Green Machine Sales LLC, Whitney Point, New York, has asked a North Carolina court to dismiss the lawsuit the company filed in the spring of 2019 against Plessisville, Quebec-based Machinex Industries Inc. and its North Carolina-based U.S. subsidiary, Machinex Technologies Inc. The request follows the U.S. Patent and Trademark Office (PTO) declaration that Green Machine’s U.S. Patent 9,950,346 (the ’346 patent) for its Green Eye Optical Sorter is invalid.
Chris Hawn, CEO of Machinex Technologies Inc., says he felt strongly that Machinex would prevail in the case. “We knew and felt strongly that the case was what it was,” he tells Recycling Today. “It was a shame to spend so much time and energy on it.”

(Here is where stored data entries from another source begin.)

Computed values

compound; symmetry; case; functional; remark; result
amorphous SiO2 with 4.1 OH groups/nm²; -; "C atom (in C2H4; bonded to 2 H and C, and to Si of the surface) of reacted C2H4 (inserted into a surface Si-O bond), coverage 0.69 per nm²"; HSE06 ΔSCF on r²SCAN+rVV10 geometries; "not checked against measurements; one small patch, and a learned potential made the glass; the surface is metastable, as it has a lower form; other products may be lower"; C 1s core-electron binding energy shift (ΔCEBE) relative to C bound to 2 H and C in an isolated C2H4 molecule -0.37 eV
zinc-blende SiGe; F-43m; vacancy of Ge, an ordered alloy, charge -1, spin 1/2, about Cs symmetry, nucleus: Si with 4 Ge at 2.40 to 2.43 Å, 4.14 Å from the atom with the most spin; PBEsol on HSE06 geometries; "a lower, rearranged state exists; the state is in doubt; the ground state is unsure"; local spin population from Voronoi analysis 0.033 electrons
reaction MoO2ClI(g) → MoO2Cl(g) + I(g); -; -; r²SCAN-D4//ωB97X-D3(BJ); not checked against measurements; bond dissociation energy D_0 3.02 eV
gas-phase DEA reaction CF2I + e⁻ → CF2⁻ + I; -; -; r²SCAN-D4//ωB97X-D3(BJ); not checked against measurements; minimum energy thermochemically required for the reaction at 0 K 0.75 eV
H2SO4-assisted hydrolysis of the Si–O bond in the SiO2 cluster model Si(OH)3-OSi(OH)3 in aqueous solution; -; 3 further explicit waters, etchant at 1 mol/L, its parts already together, an alternative to the lowest path found, associative path; LC-ωPBE-D3(BJ)/SMD//B3LYP-D4; this method missed its lab check; effective activation Gibbs energy at 25 °C (maximum rise above the lowest preceding minimum, reactants included) 77.4 kJ mol⁻¹
S substituting for Si at the coincidence interface of B20 CoSi(001) with Ta-terminated WC-type TaN(0001); -; one solute atom per 1.54 nm², matched at 8:21 surface cells, rotated by 0°, TaN strained by -0.5% and -1.5%; r²SCAN; "this method missed its lab check; an idealized interface, with no sites tried inside the TaN; the host has moments that may be an artifact; the interface was relaxed in a higher electronic state; the conductor would break within itself first"; "Rice-Wang ΔW_sep per solute, solute retained on the cleaved CoSi surface (< 0 embrittling) -0.61 eV; ΔW_sep/A, solute on the CoSi fracture surface -0.06 J/m2"
clean Ru(0001) surface; -; "surface Ru atom (bonded to H and 9 Ru, and to Al of the adsorbate; level with the adsorbate-free surface's top heavy atom) beside reacted AlHMe2 (split into CH4Al (on Ru) and CH3 (on Ru)), coverage 0.99 per nm²"; r²SCAN on r²SCAN+rVV10 geometries; other products may be lower; "initial-state Bader charge of Ru (no core hole) -0.21 e; Bader charge of Ru with the core hole (hole charge included) -0.47 e"
dissociation AlH(Me-amd)* → AlH* + Me-amd* on the Cu(111) surface; -; Me-amd: N,N'-dimethylacetamidinate; rev-vdW-DF2; DFT didn't follow the whole path; "aluminum-nitrogen distance in the activated complex (bond being broken) 3.77 Å; rigid-slab imaginary frequency at the first-order saddle point, given as a positive number 31 cm-1; net Bader charge on the adsorbate in the activated complex 0.41 e; zero-point vibrational energy correction to the forward reaction barrier -0.04 eV"
(0001)-oriented β-Si3N4 covered by NH2 and NH species at respective areal densities of 6.0 and 6.0 per nm²; -; etch step (*N)2(*NH)Si(CH3) + H2O(g) → (*N)2Si(CH3)(OH)···*NH2 (H2O adding across the Si-N back bond (to *NH)), 1.50 nm² cell; r²SCAN+rVV10; -; "ZPE correction to the activation energy from the adsorbed state -0.08 eV; ΔE_ZPE of the transition state vs. separated reactants 0.02 eV; ZPE correction to the reactant adsorption energy 0.1 eV; ZPE correction to the reaction energy (separated reactants → product) 0.16 eV"
gaseous SiMe2(SiH3); -; name: dimethyl(silyl)silicon; binary-encounter-Bethe (BEB) theory on Hartree-Fock orbitals with an ωB97M-V threshold; not checked against measurements; "total electron-impact ionization cross section Q_ion(8 eV) 0.174 Å²; total electron-impact ionization cross section Q_ion(10 eV) 0.613 Å²; total electron-impact ionization cross section Q_ion(12 eV) 1.16 Å²; total electron-impact ionization cross section Q_ion(15 eV) 2.67 Å²; total electron-impact ionization cross section Q_ion(20 eV) 6.07 Å²; total electron-impact ionization cross section Q_ion(30 eV) 10.6 Å²"
aqueous conversion of [In(C2H3N)(H2O)5]³⁺ (octahedral, singlet, ligand bound by 1 N) to [In(C2H3N)(H2O)6]³⁺ (pentagonal bipyramidal, singlet, ligand bound by 1 N); -; "balanced by liquid water; ligand, in any protonation state: acetonitrile"; r²SCAN-D4/SMD//B3LYP-D4 with no outer waters; not checked against measurements; standard Gibbs free energy change at 25 °C 15.9 kJ mol⁻¹
H2Se adsorbed on the clean anatase TiO2(101) surface; -; coverage 0.86 per nm², intact; ωB97M-V//r²SCAN+rVV10; not checked against measurements; adsorption energy, defined as E(adsorbate/surface) − E(surface) − E(free adsorbate) -0.68 eV
amorphous InGaZnO4; -; "Zn atom (neighbours O at 1.95, 1.98, 2.07 and 2.11 Å; H at 1.69 Å; nearest metal Zn at 2.72 Å; 1.69 Å from the defect) at interstitial H (charge 0; as H on metal; nearest metals Zn at 1.7 Å, Ga at 2.2 Å, Zn at 2.8 Å, Ga at 2.8 Å and Ga at 3.0 Å)"; LAK on r²SCAN geometries; "a learned potential made the glass; the isotropic part lacks core polarization; this form is never the stable one in HSE06"; "zinc-67 isotropic hyperfine constant -65.7 MHz; principal ⁶⁷Zn hyperfine coupling constant of smallest magnitude -49.6 MHz; intermediate-magnitude principal component of the zinc-67 hyperfine interaction -61.3 MHz; largest-magnitude principal value of the ⁶⁷Zn hyperfine tensor -86.1 MHz"
GaN (gallium nitride); -; point defect Ga_N, net spin 1 μB at charge +3 and 2 μB at charge +2, in a metastable form at charge +2; HISS; "one charge is never the lowest (negative U); this method missed its lab check"; "(3+/2+) level relative to the valence band maximum 1.37 eV; (3+/2+) level's depth below the conduction band minimum 2.68 eV"
Si(100)-2×1:H, with a single H on every dimer atom; -; reaction Ge2H6 → GeH2(GeH3)* + H* (opening one of the surface's Si-Si bonds), 1.18 nm² cell, gas at 10 Pa; transition-state theory on rev-vdW-DF2//r²SCAN+rVV10; this method missed its lab check on sticking probabilities; "Ea(from adsorbed state, 250 °C) in the Arrhenius rate law 2.04 eV; lg(k/s⁻¹) for the reaction starting from the adsorbed state, 250 °C -6.8; decadic logarithm of the reverse reaction rate constant, k in s⁻¹, at 250 °C -8.2; base-10 logarithm of the reactive sticking coefficient, 250 °C -20.4"
Hhfac adsorbed on Ir(111); -; Hhfac: hexafluoroacetylacetone (enol); detailed balance with unit sticking on rev-vdW-DF2; this method missed its lab check on binding energies; "log10(kd/s⁻¹) for desorption at 200 °C 1.7; log10(kd/s⁻¹) for desorption at 300 °C 4.8; log10(kd/s⁻¹) for desorption at 400 °C 7.0"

Hawn adds, “We are moving forward.”
Machinex petitioned the PTO to review patent ’346, which was issued to JJG IP Holdings LLC of Hampstead, New Hampshire, April 24, 2018, after being filed April 23, 2014, and concerns a system for "the identification and separation of heterogeneous material, the system comprising: a hyperspectral identification system for capturing spectra of material; a computer receiving and analyzing data from the hyperspectral identification system and selecting desired materials from the heterogeneous materials; and an ejection system, whereby the desired materials are ejected from the system." The inventors are listed as John F. Green of Baldwinsville, New York, and Peter A. Mendre of Haverhill, Massachusetts.
The PTO’s Oct. 4 decision that invalidated Green Machine’s patent ’346 comes down to the existence of prior artwork, with the PTO concluding, “Weighing the evidence of the disclosure of the references, the competing testimony and the reasoning to combine the references, we determine that Petitioner has shown by a preponderance of the evidence that claims 1-16 of the '346 patent are unpatentable.”
In the Oct. 21 filing with the U.S. District Court for the Middle District Of North Carolina, JJG IP Holdings LLP and Green Machine Sales LLC say they “stipulate to the dismissal, with prejudice, of all claims asserted by the Plaintiffs against the Defendants, with each party bearing its own costs and attorney’s fees incurred in connection with the claims asserted.”
They add that they “further jointly stipulate to the dismissal, without prejudice, of all counterclaims asserted by the Defendants against the Plaintiffs, with each party bearing its own costs and attorney’s fees incurred in connection with the claims asserted.”
Green Machine did not return Recycling Today’s request for comment on the matter.